Bleed Through
by Michael Davidson
Coffee House Press, Dec 2013
256 pages / $17.95 Buy from Coffee House or Amazon
“Perhaps having power is like having images.” If the concentration of images behaves gravitationally, then may we be approaching a point of collapse? Sure are a lot of pictures out there these days. The basic law of structure formation in the universe is collapse. And perhaps ‘having’ images is an affliction linked to memory, that trick of consciousness which allows humans to substitute pronouns like me and I, us and you, into the visions that bubble up during the increasingly rare moments during which one is not in a state of interface. It seems we have ever more such ‘moments’ to cope with. One inverse outcome of the surveillance state is we now have a population which is pumping images into circulation as never before. Michael Davidson’s career retrospective Bleed Through resists this proliferation as a collection and yet accedes, on a poem-to-poem basis, to the idea that even an initially smooth distribution of matter will fall in upon itself. Images are conflated with words, and disintegrate from line to line, blurring across the sparsely punctuated sentences, as in Ready to Hand:
in which a memo
is written, black crows
perch on the ledge
a small man below
becomes an object
and I seize it, it
comes off in my hands
like a handle
where there had been an intention
not to hurt
but to effect change
I wrote out the words
as though placing my hands
on a throat
it felt soft
and the blood was familiar
like middle C…
Davidson is well aware of a kind of useful violence latent in the process of reference as a professor of English, but in his poetry he seems to allow himself a moment of reflection. The title suggests that whatever is released by trying to grasp a scene, thing, or person is vital residue, but that the writing itself is in one sense confinement of the energy that suffuses the subject. Confinement here is a communal condition, and materializes as poetry, as criticism, and as image, in ways that are transparent about leaving something out. The ‘leaving something out’ is critical to allowing the subjects room to breathe an air of impossibility, which is what makes these poems semblances of life as a professor. A group of new poems is called ‘Bad Modernism’, scenes ‘between rationalism and whatever is left out’. The subjects that dwell here, in the most recent poems, generally resist being totalized, by way of their gentle intrusions into, and unexplained exits from, the world of each poem. While Davidson’s poetry is often grouped with the language movement, this is probably a bit inaccurate. While sometimes upending grammarians and often explicit about the pitfalls of language, a lyric relationship is still often present, if immaterial. His major output has been criticism, not poems, over the last decade, and this collection, although this collection is hailed as ‘A book we have needed for a very long time‘. I don’t think there’s any literature vital to our survival as a species, but I’m a pessimist unlike Ron Silliman. A grouping of things –systems, signs, speakers– will eventually not exert enough pressure outwards in aggregate to support its superstructure, and this is when collapse is imminent.

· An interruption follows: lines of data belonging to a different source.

Task: estimate the ML-r2SCAN+rVV10 with HSE06 band edges result for the SrGeO₃(111̄)/La₂SiO₅(100) interface.
Answer: valence band offset (SrGeO₃ relative to La₂SiO₅) -0.88 eV

Q: What does ML-r2SCAN+rVV10 with HSE06 band edges give for the Cu₂SiS₃(010)/ε-In₂S₃(011̄2) interface?
A: The valence band offset (Cu₂SiS₃ relative to In₂S₃) is 1.09 eV.

Q: What does ML-r2SCAN+rVV10 with HSE06 band edges give for P63/mmc WSe2(0001) on P63/mmc WSe2(0001), fit 2?
A: The valence band offset (film relative to the substrate) is -0.02 eV.

Q: What does ML-r2SCAN+rVV10 with HSE06 band edges give for P-4m2 InGaSb2(100) [zincblende (110)] on Pmn21 Ag3PS4(010)?
A: The valence band offset (InGaSb₂ relative to Ag₃PS₄) is 1.30 eV.

Task: estimate the ML-r2SCAN+rVV10 with HSE06 band edges result for I-42d MgGeP2(110) on F-43m BeTe(110).
Answer: valence band offset (MgGeP₂ relative to BeTe) -0.50 eV

Task: estimate the ML-r2SCAN+rVV10 with HSE06 band edges result for the TbPO₄(100)/PtO₂(010) interface (remark: 4f levels left out).
Answer: valence band offset (TbPO₄ relative to PtO₂) -1.48 eV

Q: What does ML-r2SCAN+rVV10 with HSE06 band edges give for the GdVO₄(110)/AlF₃(101̄4) interface (remark: 4f levels left out)?
A: The valence band offset (GdVO₄ relative to AlF₃) is 2.43 eV.

Task: estimate the ML-r2SCAN+rVV10 with HSE06 band edges result for the Sb₂Te₂Se(0001)/cubic C(100) interface.
Answer: valence band offset (Sb₂Te₂Se relative to C) 1.12 eV

Task: estimate the ML-r2SCAN+rVV10 with HSE06 band edges result for the trigonal La₂O₃(011̄1)/Ba₂HfS₄(001) interface.
Answer: valence band offset (La₂O₃ relative to Ba₂HfS₄) -1.16 eV

Task: estimate the ML-r2SCAN+rVV10 with HSE06 band edges result for the GeF₂(100)/MgB₇(010) interface.
Answer: valence band offset (GeF₂ relative to MgB₇) -1.95 eV

Task: estimate the ML-r2SCAN+rVV10 with HSE06 band edges result for the Zn₂SnO₄(100) [spinel (110)]/TiO₂(110) [P4₂/mnm] interface.
Answer: valence band offset (Zn₂SnO₄ relative to TiO₂) 0.18 eV

Q: What does ML-r2SCAN+rVV10 with HSE06 band edges give for the NaF(100)/CeO₂(110) interface, fit 2?
A: The valence band offset (NaF relative to CeO₂) is -2.70 eV.

Q: What does ML-r2SCAN+rVV10 with HSE06 band edges give for the RbSmS₂(0001)/GaAs(110) interface (remark: 4f levels left out)?
A: The valence band offset (RbSmS₂ relative to GaAs) is 0.93 eV.

Q: What does ML-r2SCAN+rVV10 with HSE06 band edges give for the Rb₂CaH₄(001)/ScAlO₃(110) interface?
A: The valence band offset (Rb₂CaH₄ relative to ScAlO₃) is 1.05 eV.

Q: What does ML-r2SCAN+rVV10 with HSE06 band edges give for P-3m1 BaMg2P2(0001) on C2/c GdNbO4(22-1) (remark: 4f levels left out)?
A: The valence band offset (BaMg₂P₂ relative to GdNbO₄) is 3.42 eV.

Q: What does ML-r2SCAN+rVV10 with HSE06 band edges give for Fm-3m CeO2(110) on C2/c BiVO4(010)?
A: The valence band offset (CeO₂ relative to BiVO₄) is -0.26 eV.

Task: estimate the ML-r2SCAN+rVV10 with HSE06 band edges result for the SnTe(110)/Ge(110) interface.
Answer: valence band offset (SnTe relative to Ge) 0.00 eV

Q: What does ML-r2SCAN+rVV10 with HSE06 band edges give for Fm-3m GeTe(100) on Fd-3m C(110), fit 3?
A: The valence band offset (GeTe relative to C) is 1.33 eV.

Q: What does ML-r2SCAN+rVV10 with HSE06 band edges give for F-43m InP(110) on Fd-3m La2Zr2O7(110)?
A: The valence band offset (InP relative to La₂Zr₂O₇) is 2.46 eV.

Q: What does ML-r2SCAN+rVV10 with HSE06 band edges give for the MgO(100)/CuInS₂(110) interface?
A: The valence band offset (MgO relative to CuInS₂) is -1.59 eV.

Q: What does ML-r2SCAN+rVV10 with HSE06 band edges give for the cubic GeTe(110)/AlInP₂(100) [zincblende (110)] interface?
A: The valence band offset (GeTe relative to AlInP₂) is 1.18 eV.

Task: estimate the ML-r2SCAN+rVV10 with HSE06 band edges result for the AgI(100)/FeP₂(001) interface.
Answer: valence band offset (AgI relative to FeP₂) -0.31 eV

Q: What does ML-r2SCAN+rVV10 with HSE06 band edges give for the AgCl(100)/AlSb(110) interface?
A: The valence band offset (AgCl relative to AlSb) is -1.78 eV.

Task: estimate the ML-r2SCAN+rVV10 with HSE06 band edges result for the CuBr(110)/t-HfO₂(001) interface.
Answer: valence band offset (CuBr relative to HfO₂) 3.41 eV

The collection spans thirty-five years of poetry, and narrows the work down to a single volume, so it is a well-contained environment. The distribution of the pronouns he uses changes as the reader moves from the older to the newer books, and recently the second-person singular has populated like wildfire in zones that used to be by and large by a first-person, and permutations of the third person. One of Davidson’s new and previously unpublished poems, The Friend, closes when “even the pronoun is laced with lime / as you pack it, ball and powder, / into a long gun, fire / and the report knocks you dead.” The friend in question turns away from the I, and dances gavottes on his back with his wife, turning the narrator into a piano of doubt. But the piano starts to sound like the same melodic register after some time. The same philosophical problems are sounded out via collage. Sometimes sounds of the program of inclusivity and access, sometimes reports that knock someone dead, but always the distant thunder of personal catastrophe bound up with the language of violence and questions about reference, as in the chilling ‘Before the Event’:
he meant a street lamp
she glowed over roiling water
spread along a passage
from him to her
in the street the cars
rolled along the pavement,
he thought
to point her out
among the stars
her womb a cup
his cock the handle
simple blackness
with a plan
like a man about to
mean something.
This poem displays a high correlation between sexual violence and some of the essential components of anglo-american language philosophy which has risen to power in the academy in the aftermath of Wittgenstein. Davidson’s objections to the way of living prevalent in the current academic labor force are present in different ways throughout the collection, although he has been affiliated with UC-San Diego in some capacity for over 30 years. Language poetry at its worst draws attention to its own ineffability while lording the power of the maker in a snide, academic way.There exists no image that contains the pain of having one’s home ravaged by a storm. But one can have so-called ‘philosophical’ interests and admit to being powerless before them. Language poetry at its best seems to perform a collapse of the rules of its system for a user of the language. Davidson’s work is filled with such moments of open vulnerability before the operations of the various systems. After one listens to so much loud music, deafness falls, but once everything is pictured what will become of the shadows?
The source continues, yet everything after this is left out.